What the task asks
Scan the records for "LUMO". Report each line that includes it.

Dataset excerpts
------
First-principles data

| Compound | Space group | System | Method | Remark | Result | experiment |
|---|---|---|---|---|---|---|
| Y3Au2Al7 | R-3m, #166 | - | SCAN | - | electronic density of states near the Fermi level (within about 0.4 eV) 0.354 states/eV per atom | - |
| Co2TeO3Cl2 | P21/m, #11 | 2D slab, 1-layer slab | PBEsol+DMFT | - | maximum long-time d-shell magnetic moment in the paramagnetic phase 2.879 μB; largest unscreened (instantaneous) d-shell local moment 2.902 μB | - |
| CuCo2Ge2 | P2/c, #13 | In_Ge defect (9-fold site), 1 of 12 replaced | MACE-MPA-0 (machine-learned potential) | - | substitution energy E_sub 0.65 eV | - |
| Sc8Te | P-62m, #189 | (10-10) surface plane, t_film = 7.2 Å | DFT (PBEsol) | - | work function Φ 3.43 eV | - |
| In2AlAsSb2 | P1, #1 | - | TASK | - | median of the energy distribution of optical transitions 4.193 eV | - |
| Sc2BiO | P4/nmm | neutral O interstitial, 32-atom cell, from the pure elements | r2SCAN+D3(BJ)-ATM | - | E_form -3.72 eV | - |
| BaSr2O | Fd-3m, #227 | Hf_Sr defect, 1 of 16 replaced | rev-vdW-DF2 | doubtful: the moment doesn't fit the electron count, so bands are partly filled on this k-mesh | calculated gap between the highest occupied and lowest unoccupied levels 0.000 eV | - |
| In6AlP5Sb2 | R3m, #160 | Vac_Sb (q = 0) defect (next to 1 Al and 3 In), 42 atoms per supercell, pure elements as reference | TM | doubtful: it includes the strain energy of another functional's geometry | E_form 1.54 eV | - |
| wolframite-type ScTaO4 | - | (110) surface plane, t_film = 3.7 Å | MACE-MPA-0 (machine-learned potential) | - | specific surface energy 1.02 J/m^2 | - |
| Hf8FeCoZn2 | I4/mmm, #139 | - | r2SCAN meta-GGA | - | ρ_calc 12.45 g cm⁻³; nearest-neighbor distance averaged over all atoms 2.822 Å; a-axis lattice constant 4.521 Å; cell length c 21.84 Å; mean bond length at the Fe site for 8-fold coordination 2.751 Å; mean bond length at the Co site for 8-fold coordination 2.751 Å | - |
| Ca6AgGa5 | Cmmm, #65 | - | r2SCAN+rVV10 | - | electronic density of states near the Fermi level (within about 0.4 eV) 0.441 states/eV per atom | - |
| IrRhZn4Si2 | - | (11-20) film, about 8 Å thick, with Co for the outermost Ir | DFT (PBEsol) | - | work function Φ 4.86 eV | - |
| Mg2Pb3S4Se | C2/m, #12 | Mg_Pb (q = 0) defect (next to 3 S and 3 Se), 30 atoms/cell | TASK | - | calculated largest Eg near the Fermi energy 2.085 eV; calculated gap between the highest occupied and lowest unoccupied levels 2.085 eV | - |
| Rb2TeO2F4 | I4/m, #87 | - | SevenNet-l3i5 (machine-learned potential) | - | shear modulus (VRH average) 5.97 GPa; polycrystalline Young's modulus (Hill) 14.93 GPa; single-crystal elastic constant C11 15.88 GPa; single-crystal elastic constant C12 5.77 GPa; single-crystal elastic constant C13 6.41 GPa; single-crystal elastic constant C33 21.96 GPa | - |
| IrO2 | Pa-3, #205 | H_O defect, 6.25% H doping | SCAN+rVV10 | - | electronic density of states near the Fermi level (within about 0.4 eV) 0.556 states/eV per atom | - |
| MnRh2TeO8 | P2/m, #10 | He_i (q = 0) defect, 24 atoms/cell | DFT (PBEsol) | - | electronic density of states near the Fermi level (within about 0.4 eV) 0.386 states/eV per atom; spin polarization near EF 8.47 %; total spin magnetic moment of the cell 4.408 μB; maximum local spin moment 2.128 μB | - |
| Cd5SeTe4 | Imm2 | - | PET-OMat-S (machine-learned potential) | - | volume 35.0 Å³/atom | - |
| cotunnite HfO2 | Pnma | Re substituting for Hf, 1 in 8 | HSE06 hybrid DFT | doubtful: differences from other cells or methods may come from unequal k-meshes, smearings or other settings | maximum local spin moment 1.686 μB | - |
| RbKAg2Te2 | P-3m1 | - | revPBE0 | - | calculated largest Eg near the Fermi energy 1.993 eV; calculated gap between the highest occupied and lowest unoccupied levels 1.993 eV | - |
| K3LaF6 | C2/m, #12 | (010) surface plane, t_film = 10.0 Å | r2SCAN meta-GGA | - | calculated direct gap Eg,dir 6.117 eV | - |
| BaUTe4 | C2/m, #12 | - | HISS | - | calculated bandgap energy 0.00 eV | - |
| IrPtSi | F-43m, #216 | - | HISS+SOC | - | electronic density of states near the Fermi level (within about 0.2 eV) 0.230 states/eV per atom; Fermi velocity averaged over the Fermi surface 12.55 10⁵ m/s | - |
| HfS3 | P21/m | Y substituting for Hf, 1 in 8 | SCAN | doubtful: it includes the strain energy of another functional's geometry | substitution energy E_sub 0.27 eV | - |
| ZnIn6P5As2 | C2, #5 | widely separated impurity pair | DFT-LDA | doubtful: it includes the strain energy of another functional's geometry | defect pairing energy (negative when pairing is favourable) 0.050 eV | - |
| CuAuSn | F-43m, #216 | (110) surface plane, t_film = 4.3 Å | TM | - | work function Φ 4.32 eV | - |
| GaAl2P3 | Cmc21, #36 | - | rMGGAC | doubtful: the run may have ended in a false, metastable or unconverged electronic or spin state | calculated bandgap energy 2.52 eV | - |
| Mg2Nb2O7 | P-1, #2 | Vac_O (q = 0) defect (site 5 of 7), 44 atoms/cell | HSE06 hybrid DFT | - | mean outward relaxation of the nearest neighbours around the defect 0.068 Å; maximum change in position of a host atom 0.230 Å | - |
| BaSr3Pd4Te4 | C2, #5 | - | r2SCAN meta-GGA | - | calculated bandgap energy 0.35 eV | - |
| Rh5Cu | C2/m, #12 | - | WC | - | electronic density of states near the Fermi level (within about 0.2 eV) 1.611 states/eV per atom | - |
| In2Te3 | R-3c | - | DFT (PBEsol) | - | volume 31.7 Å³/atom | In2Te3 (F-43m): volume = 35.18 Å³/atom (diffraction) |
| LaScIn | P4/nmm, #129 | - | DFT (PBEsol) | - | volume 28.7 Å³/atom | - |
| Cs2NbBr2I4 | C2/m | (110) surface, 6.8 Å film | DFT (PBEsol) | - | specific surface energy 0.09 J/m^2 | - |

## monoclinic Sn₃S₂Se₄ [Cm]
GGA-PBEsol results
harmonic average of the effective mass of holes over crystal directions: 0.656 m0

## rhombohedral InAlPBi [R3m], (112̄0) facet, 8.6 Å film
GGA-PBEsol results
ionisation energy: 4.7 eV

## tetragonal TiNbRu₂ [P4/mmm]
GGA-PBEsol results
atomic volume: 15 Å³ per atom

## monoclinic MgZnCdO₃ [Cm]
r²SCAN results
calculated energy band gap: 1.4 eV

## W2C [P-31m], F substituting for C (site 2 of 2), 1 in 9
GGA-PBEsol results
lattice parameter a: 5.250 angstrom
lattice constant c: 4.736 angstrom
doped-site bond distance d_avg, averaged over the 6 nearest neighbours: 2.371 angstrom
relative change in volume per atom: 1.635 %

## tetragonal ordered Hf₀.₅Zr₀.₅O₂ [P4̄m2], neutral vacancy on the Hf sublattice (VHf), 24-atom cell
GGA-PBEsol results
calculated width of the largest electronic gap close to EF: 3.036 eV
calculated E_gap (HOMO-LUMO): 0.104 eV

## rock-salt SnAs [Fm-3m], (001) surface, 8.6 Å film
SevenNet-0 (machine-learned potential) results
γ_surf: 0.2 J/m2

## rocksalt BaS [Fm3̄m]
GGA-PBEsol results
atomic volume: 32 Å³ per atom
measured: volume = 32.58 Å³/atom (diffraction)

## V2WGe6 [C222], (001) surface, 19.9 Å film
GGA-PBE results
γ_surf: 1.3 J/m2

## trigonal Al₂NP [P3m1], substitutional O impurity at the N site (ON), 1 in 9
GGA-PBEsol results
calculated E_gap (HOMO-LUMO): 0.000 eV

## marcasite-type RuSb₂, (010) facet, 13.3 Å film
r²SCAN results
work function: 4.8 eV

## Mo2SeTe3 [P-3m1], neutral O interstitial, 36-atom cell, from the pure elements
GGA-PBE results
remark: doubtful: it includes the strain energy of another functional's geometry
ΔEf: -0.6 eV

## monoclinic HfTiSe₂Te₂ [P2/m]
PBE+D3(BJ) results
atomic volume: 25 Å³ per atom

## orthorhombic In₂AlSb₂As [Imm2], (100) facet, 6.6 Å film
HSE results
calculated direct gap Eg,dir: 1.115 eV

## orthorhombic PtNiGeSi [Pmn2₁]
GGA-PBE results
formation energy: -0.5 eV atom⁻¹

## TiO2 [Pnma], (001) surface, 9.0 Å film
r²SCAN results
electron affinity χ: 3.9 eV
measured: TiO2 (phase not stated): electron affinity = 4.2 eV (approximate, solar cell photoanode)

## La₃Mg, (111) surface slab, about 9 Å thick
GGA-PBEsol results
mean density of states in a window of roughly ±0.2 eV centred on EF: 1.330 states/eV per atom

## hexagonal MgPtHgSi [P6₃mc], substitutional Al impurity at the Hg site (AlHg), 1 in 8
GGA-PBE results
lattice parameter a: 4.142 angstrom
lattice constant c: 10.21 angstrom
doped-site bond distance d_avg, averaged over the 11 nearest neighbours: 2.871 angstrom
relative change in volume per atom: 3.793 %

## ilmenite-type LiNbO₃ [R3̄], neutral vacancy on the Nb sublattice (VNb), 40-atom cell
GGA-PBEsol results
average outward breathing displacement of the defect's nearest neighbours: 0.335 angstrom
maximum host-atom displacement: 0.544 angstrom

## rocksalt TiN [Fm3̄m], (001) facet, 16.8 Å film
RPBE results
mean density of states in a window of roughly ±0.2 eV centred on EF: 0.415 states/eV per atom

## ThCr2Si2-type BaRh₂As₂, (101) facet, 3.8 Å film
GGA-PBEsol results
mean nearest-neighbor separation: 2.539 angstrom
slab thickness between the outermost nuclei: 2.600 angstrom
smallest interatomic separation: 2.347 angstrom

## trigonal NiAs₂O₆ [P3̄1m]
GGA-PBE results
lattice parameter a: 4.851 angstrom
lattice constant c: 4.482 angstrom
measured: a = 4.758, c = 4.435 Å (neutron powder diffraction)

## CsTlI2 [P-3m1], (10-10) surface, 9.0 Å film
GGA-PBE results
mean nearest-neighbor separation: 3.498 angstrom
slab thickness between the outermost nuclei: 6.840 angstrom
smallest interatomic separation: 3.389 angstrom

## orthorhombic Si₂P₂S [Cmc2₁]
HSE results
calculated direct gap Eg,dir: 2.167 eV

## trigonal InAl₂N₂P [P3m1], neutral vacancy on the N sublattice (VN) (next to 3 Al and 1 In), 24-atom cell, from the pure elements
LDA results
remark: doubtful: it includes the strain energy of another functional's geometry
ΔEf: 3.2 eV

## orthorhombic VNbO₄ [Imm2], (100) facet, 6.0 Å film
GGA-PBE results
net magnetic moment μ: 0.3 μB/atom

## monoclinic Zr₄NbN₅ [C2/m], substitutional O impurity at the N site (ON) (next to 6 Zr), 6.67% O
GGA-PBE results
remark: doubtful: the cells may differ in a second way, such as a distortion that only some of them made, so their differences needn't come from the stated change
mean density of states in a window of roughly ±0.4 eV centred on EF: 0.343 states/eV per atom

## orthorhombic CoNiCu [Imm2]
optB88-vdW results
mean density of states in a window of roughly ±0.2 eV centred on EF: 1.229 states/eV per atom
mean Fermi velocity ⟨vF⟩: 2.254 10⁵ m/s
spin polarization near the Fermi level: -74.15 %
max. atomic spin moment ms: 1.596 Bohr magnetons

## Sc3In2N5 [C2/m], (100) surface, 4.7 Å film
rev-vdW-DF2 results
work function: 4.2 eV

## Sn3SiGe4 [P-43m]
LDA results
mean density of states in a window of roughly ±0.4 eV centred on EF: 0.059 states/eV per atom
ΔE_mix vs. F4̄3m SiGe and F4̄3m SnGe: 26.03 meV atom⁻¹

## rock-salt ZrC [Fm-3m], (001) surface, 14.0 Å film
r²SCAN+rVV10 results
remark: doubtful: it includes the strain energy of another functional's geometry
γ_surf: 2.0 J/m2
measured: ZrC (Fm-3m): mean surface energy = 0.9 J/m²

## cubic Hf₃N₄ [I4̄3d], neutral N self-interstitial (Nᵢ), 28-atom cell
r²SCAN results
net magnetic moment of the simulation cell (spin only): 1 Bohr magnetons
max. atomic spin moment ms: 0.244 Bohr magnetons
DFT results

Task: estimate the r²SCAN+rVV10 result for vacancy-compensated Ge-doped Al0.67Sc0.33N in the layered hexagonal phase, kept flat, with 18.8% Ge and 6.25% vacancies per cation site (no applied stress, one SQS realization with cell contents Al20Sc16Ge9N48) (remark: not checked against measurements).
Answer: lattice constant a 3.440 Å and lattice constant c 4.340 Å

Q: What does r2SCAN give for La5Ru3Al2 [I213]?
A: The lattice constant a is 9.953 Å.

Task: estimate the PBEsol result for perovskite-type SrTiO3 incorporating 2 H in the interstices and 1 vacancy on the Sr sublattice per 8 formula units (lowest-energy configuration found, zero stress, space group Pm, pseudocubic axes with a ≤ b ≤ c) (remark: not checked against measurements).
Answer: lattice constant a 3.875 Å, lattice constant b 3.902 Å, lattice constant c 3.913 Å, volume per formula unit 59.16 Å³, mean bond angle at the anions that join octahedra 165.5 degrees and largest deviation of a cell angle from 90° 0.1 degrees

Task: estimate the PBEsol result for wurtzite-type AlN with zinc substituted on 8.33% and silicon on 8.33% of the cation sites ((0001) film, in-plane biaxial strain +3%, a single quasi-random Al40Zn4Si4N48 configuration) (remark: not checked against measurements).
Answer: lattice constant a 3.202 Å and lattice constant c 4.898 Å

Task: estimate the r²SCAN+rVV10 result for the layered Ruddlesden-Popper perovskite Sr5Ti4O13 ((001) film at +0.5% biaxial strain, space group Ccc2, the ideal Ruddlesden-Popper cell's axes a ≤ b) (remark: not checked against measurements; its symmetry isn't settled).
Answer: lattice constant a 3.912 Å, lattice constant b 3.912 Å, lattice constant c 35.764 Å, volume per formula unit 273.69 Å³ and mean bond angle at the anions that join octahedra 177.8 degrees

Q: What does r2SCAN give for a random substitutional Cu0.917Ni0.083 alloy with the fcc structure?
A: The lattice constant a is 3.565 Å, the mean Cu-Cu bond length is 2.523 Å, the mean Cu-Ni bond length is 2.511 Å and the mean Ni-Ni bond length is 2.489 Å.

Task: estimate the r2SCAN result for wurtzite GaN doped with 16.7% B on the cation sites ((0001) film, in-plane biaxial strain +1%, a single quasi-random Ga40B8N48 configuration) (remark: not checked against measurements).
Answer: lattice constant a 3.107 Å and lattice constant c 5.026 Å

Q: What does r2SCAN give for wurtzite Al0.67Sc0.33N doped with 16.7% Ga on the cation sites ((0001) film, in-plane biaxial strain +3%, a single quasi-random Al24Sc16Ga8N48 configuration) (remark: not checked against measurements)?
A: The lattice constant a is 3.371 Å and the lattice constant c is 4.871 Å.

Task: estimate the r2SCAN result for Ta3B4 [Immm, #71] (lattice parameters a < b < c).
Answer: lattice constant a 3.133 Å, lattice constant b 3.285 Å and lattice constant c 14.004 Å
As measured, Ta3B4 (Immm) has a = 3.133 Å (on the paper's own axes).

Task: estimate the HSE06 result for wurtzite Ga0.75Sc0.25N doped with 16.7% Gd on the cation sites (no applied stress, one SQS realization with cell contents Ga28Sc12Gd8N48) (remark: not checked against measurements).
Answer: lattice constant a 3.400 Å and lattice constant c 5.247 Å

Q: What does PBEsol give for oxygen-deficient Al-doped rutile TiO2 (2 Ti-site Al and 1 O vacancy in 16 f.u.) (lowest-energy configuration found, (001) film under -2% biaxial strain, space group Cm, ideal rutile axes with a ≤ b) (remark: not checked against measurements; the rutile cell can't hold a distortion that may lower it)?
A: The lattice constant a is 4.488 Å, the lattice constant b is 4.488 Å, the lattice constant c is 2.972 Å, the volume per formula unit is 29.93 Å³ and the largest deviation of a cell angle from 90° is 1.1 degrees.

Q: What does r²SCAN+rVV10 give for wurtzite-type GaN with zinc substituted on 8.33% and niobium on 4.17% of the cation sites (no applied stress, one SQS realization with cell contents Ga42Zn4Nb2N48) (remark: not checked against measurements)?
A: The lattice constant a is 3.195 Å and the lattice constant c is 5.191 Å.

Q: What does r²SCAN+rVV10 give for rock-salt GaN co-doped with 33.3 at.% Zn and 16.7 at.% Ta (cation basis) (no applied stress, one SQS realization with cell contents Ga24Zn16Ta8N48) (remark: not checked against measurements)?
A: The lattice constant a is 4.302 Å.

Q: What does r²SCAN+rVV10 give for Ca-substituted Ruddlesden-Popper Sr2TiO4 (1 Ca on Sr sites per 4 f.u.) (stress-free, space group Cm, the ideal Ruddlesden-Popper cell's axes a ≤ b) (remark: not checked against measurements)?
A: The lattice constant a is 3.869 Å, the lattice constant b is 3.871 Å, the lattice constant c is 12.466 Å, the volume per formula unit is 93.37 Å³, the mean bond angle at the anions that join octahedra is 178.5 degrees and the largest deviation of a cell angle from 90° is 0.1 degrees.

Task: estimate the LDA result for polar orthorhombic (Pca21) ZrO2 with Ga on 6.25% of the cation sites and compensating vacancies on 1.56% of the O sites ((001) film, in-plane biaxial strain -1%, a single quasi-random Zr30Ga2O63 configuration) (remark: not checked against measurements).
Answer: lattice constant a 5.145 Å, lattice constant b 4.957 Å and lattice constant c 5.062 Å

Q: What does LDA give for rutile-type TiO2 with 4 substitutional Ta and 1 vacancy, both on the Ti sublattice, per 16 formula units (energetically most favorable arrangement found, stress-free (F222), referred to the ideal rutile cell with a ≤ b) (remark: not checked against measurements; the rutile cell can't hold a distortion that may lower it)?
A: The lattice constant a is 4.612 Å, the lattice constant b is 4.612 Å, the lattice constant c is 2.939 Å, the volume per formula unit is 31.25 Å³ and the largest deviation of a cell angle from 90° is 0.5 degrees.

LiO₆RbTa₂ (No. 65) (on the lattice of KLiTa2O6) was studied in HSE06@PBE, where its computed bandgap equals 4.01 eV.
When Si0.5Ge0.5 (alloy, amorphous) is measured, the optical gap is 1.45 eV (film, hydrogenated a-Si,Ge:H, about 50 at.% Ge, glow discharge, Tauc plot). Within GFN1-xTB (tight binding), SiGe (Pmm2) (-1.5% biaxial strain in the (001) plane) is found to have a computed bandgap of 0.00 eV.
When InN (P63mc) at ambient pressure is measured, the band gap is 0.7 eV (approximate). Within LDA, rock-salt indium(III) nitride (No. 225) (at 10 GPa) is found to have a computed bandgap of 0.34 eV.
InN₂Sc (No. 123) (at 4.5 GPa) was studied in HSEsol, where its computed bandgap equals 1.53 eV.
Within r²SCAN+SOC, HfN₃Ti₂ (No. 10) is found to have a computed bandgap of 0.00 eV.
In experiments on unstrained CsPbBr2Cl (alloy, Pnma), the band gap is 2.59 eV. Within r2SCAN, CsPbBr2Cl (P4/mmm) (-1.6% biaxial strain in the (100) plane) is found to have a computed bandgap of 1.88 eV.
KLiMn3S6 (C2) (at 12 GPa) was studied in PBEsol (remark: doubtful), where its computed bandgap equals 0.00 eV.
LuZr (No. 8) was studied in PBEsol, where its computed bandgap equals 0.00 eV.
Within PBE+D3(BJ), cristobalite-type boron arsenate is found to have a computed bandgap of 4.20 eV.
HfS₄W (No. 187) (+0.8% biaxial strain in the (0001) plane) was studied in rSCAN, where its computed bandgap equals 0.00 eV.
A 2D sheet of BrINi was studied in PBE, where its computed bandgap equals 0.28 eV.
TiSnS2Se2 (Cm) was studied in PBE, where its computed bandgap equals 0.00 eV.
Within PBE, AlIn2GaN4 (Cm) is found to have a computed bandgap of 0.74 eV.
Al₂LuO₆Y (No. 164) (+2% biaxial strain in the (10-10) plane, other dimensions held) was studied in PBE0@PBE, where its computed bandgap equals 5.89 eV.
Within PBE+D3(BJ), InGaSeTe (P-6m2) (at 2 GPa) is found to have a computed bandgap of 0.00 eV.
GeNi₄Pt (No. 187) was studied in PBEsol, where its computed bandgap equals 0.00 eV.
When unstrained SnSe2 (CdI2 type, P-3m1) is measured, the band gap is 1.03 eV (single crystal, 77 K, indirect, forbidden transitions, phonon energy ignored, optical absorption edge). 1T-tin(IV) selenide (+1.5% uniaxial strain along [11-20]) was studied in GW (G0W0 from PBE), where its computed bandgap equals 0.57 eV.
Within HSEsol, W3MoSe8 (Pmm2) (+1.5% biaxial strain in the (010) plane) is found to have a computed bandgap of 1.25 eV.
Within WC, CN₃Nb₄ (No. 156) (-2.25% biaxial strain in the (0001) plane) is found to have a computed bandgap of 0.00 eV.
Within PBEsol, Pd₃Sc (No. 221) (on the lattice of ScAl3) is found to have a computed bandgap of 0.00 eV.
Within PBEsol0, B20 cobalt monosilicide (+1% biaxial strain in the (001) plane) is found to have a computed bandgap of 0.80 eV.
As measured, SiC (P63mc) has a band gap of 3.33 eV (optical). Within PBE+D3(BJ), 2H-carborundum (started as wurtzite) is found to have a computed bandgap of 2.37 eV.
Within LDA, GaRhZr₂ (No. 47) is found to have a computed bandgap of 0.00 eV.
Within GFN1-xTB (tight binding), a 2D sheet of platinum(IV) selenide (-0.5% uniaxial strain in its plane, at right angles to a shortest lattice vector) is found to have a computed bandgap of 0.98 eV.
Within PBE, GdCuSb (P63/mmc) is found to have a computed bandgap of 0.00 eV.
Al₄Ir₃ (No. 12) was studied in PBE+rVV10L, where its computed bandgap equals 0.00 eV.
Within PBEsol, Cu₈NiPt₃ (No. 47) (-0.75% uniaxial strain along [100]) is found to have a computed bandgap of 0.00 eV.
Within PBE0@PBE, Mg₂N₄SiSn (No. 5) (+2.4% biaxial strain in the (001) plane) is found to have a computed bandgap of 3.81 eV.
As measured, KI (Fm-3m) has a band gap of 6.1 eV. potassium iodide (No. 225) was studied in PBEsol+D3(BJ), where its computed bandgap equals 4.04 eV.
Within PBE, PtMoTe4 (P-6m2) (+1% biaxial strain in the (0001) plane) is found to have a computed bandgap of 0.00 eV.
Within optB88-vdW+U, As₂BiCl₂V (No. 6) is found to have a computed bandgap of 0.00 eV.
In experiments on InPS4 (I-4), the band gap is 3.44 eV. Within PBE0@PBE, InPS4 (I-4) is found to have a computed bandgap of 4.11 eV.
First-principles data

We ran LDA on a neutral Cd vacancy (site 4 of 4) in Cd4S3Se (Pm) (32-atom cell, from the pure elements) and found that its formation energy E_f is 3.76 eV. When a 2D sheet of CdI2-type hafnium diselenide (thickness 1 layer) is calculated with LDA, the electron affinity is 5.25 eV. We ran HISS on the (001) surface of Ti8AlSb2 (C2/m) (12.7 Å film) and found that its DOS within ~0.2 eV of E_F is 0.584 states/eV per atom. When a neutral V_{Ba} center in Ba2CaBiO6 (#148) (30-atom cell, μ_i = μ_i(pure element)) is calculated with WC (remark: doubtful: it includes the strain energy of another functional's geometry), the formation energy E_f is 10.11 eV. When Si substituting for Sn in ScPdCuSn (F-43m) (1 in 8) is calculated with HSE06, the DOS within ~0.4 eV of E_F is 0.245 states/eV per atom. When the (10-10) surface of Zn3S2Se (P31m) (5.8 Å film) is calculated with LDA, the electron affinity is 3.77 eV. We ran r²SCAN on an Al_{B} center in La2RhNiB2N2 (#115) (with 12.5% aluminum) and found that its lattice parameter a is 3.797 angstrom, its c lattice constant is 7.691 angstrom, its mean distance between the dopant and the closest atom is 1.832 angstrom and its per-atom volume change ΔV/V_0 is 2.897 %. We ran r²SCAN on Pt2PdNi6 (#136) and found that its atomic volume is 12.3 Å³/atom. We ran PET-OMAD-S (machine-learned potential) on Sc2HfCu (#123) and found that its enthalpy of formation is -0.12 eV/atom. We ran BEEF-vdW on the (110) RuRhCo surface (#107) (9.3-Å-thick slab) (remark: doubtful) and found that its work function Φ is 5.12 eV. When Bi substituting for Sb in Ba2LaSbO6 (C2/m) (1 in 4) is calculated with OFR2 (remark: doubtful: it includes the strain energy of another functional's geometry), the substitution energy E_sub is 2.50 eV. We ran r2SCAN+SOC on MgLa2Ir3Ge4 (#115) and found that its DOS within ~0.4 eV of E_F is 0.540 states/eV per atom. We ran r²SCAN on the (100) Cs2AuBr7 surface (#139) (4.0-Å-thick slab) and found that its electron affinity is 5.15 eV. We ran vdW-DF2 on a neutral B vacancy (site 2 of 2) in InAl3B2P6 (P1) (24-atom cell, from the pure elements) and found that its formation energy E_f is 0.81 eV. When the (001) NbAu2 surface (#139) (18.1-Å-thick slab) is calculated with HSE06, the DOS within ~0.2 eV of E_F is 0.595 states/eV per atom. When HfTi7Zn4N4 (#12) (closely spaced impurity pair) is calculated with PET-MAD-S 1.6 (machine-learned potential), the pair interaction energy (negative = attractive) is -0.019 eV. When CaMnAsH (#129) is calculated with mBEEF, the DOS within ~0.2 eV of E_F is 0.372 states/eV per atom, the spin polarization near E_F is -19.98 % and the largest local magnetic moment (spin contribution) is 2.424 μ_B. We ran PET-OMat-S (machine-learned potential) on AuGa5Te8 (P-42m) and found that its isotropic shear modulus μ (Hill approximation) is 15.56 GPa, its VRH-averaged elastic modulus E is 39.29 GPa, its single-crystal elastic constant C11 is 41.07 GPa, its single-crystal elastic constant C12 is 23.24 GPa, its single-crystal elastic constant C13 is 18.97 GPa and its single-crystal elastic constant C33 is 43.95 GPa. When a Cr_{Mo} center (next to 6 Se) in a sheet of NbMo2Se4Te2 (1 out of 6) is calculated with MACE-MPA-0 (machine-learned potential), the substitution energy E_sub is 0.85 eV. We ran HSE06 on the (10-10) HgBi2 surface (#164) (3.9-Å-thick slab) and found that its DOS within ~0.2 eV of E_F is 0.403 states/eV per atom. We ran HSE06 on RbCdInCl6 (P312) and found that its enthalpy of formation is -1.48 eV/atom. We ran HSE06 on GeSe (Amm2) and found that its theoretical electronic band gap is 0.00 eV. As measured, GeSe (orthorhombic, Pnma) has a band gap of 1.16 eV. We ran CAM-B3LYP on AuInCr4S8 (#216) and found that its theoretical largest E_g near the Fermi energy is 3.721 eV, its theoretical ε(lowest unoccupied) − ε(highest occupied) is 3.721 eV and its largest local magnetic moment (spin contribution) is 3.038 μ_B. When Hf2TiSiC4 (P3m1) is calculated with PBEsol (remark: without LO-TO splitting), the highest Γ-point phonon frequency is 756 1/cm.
------
Solution
calculated E_gap (HOMO-LUMO): 0.104 eV
calculated E_gap (HOMO-LUMO): 0.000 eV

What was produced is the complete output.